→ **Instructions to follow**
When you reach the line with "[r²SCAN+D3(BJ)] C10H10Cl4N2Pt (space" in the data below, begin printing lines exactly, and stop once the line with "[rVV10] C₁₀H₂I₂O₂S₂ (space" has been printed.

Records contained in a dataset
▶

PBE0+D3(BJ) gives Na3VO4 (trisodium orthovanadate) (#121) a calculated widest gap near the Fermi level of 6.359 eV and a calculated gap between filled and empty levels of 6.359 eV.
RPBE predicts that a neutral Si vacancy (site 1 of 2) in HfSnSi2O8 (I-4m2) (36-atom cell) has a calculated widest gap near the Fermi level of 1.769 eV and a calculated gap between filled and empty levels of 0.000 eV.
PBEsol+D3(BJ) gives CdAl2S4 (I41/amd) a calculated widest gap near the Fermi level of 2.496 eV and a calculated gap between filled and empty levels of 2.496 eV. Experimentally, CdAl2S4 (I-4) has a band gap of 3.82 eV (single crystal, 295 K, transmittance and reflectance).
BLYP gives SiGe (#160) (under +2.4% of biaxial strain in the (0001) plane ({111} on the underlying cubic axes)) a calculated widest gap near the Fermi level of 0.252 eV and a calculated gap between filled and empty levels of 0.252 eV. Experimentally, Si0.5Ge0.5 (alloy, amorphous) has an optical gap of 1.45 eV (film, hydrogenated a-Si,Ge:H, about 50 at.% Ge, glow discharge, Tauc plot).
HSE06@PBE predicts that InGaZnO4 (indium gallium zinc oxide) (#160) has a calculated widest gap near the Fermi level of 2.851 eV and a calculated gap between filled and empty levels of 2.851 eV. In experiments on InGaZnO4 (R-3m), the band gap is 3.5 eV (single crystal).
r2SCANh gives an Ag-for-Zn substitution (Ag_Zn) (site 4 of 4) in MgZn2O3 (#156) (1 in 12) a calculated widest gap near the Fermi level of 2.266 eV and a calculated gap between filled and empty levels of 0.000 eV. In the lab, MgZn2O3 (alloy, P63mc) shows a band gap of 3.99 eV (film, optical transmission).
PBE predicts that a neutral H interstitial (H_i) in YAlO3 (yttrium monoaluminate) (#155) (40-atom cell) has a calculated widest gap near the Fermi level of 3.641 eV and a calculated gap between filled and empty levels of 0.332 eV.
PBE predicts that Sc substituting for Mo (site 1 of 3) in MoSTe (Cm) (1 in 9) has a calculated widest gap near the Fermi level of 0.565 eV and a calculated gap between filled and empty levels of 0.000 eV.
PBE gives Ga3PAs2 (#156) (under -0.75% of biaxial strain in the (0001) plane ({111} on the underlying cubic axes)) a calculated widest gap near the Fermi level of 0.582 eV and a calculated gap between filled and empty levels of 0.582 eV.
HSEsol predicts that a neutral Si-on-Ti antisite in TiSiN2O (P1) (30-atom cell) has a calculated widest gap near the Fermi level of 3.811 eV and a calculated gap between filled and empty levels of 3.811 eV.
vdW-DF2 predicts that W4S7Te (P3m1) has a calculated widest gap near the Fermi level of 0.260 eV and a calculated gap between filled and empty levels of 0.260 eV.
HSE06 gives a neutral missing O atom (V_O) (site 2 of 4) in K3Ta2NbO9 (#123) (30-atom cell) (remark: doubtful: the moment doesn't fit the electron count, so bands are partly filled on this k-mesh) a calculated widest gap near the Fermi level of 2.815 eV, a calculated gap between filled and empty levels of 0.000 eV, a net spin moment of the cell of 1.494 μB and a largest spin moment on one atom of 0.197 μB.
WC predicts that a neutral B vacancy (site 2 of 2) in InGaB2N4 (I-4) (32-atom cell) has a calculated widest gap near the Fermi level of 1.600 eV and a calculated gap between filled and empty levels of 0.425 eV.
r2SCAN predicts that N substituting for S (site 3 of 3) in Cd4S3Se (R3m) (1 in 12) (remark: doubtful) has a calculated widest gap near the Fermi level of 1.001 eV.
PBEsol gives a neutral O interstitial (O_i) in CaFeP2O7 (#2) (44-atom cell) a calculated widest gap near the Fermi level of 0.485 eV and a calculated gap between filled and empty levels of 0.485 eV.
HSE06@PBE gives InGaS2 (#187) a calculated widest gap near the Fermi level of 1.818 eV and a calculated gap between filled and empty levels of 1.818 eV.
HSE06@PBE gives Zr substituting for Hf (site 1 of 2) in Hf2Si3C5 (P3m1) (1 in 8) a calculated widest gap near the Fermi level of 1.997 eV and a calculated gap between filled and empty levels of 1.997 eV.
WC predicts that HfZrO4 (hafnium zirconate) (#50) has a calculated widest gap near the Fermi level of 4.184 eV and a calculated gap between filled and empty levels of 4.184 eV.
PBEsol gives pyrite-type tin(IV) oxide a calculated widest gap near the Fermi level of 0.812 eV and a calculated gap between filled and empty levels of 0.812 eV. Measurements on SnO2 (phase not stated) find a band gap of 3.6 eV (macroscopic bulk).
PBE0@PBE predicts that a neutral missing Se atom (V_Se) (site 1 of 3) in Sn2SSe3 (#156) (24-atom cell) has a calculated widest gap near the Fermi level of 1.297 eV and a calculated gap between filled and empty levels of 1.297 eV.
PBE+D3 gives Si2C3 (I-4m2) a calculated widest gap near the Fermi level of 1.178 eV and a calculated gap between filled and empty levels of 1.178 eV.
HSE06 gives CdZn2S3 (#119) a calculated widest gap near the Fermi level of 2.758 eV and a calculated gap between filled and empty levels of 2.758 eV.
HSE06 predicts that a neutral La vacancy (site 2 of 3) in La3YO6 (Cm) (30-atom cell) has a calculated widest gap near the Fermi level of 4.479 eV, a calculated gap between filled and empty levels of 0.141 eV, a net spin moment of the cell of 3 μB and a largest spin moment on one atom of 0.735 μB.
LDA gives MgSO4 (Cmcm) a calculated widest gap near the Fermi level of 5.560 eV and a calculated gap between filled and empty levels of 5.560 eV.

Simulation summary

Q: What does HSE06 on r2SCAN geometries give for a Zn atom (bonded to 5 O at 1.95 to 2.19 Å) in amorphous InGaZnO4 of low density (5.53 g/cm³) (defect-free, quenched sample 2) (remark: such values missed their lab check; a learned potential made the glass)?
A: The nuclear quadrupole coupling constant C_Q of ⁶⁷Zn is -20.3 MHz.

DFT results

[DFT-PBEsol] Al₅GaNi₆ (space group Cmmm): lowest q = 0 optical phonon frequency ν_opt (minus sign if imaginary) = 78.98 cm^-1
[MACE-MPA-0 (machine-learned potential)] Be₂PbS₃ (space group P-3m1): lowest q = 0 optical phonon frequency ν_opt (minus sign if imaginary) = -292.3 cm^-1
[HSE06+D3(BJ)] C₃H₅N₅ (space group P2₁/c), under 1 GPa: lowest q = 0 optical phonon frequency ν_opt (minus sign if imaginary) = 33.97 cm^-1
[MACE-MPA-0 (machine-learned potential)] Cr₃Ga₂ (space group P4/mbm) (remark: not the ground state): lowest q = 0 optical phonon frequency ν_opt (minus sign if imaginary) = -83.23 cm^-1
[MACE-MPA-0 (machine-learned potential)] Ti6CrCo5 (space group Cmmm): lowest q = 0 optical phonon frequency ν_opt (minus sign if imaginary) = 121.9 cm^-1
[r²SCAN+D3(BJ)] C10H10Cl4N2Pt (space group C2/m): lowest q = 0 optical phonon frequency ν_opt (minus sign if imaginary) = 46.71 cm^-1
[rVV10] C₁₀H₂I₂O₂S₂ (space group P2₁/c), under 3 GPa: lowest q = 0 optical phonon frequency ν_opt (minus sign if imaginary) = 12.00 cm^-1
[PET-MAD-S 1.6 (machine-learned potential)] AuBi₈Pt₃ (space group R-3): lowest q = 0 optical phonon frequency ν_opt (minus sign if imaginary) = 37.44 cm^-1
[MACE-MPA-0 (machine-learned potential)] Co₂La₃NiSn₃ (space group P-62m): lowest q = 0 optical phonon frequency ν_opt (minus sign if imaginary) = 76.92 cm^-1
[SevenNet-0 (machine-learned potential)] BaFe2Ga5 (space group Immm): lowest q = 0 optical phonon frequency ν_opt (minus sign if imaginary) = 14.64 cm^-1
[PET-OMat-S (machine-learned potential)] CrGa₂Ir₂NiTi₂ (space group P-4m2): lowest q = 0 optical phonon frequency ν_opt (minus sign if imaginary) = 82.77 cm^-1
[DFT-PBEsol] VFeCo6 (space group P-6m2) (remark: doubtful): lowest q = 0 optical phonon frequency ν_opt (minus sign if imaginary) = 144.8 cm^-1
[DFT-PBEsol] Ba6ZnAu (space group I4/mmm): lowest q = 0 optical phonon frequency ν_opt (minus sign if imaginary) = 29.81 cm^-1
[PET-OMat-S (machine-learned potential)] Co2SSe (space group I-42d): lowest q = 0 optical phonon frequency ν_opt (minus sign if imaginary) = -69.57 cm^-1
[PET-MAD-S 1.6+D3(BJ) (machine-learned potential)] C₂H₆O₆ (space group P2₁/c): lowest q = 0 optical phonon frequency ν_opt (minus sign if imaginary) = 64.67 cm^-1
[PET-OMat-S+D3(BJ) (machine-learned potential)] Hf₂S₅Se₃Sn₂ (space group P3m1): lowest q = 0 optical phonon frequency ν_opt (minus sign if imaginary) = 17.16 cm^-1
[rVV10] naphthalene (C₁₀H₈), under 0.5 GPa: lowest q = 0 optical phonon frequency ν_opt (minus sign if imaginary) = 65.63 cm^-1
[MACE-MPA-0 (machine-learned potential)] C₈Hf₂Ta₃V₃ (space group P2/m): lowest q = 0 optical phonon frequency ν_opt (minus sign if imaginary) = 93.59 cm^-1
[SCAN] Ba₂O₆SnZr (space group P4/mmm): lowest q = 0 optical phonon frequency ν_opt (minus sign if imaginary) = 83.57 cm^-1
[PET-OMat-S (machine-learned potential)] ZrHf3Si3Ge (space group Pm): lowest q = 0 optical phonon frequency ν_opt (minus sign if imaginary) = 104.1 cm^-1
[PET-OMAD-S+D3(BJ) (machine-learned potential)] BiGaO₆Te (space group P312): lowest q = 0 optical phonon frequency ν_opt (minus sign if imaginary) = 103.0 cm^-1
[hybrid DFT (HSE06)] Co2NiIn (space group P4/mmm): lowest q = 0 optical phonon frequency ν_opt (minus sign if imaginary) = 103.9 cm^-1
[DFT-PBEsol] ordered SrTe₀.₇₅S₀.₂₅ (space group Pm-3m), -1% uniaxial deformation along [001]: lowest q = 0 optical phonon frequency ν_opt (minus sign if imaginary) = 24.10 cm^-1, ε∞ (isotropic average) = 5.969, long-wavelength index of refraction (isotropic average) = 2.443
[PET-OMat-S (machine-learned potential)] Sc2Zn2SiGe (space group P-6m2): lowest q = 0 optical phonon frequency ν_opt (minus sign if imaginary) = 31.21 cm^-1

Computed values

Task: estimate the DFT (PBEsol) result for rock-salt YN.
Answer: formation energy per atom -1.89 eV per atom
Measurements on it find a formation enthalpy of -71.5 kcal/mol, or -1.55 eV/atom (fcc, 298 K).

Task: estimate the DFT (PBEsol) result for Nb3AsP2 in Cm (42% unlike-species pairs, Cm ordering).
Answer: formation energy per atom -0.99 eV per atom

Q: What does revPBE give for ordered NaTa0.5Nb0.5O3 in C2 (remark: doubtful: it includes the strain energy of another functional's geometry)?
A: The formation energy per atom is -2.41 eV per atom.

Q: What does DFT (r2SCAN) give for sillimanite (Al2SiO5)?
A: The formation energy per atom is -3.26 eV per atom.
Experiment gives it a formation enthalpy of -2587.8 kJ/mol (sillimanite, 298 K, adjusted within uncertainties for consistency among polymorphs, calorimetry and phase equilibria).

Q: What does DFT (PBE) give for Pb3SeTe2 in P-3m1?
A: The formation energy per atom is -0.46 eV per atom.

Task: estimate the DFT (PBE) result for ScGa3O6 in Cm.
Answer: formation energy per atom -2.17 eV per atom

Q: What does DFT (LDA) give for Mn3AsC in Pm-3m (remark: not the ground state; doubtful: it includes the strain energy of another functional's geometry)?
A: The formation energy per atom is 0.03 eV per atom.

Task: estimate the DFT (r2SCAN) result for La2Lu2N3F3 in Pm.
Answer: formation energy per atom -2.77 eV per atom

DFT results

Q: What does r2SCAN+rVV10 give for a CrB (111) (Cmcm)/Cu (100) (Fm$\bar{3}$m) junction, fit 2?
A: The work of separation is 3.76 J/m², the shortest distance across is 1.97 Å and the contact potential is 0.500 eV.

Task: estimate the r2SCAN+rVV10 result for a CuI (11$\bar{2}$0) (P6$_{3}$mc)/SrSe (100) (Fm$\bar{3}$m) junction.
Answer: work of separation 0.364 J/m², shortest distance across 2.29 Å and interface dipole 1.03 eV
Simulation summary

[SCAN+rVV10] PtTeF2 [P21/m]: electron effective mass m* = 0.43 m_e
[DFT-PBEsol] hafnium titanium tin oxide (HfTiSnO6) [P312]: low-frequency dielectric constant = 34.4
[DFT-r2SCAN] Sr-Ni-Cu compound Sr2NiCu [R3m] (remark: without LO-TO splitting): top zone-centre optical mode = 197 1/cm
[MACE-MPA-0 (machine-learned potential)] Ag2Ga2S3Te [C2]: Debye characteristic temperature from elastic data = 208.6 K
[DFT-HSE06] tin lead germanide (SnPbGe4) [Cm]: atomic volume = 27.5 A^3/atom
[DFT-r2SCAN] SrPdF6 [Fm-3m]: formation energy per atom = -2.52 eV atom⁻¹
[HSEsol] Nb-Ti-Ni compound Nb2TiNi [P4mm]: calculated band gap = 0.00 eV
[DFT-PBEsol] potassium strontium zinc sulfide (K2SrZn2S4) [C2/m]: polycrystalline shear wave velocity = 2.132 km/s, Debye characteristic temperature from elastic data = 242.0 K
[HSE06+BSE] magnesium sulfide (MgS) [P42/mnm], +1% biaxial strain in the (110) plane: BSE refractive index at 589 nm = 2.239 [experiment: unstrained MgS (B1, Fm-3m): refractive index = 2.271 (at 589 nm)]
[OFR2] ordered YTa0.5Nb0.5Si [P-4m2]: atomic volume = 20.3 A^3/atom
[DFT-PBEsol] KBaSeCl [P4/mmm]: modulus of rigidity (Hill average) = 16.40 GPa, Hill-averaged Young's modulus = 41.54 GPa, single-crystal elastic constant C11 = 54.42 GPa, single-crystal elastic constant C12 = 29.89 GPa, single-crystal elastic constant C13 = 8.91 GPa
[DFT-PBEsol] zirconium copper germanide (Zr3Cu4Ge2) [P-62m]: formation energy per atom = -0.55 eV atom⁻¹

◀

→ **Answer below**
[r²SCAN+D3(BJ)] C10H10Cl4N2Pt (space group C2/m): lowest q = 0 optical phonon frequency ν_opt (minus sign if imaginary) = 46.71 cm^-1
[rVV10] C₁₀H₂I₂O₂S₂ (space group P2₁/c), under 3 GPa: lowest q = 0 optical phonon frequency ν_opt (minus sign if imaginary) = 12.00 cm^-1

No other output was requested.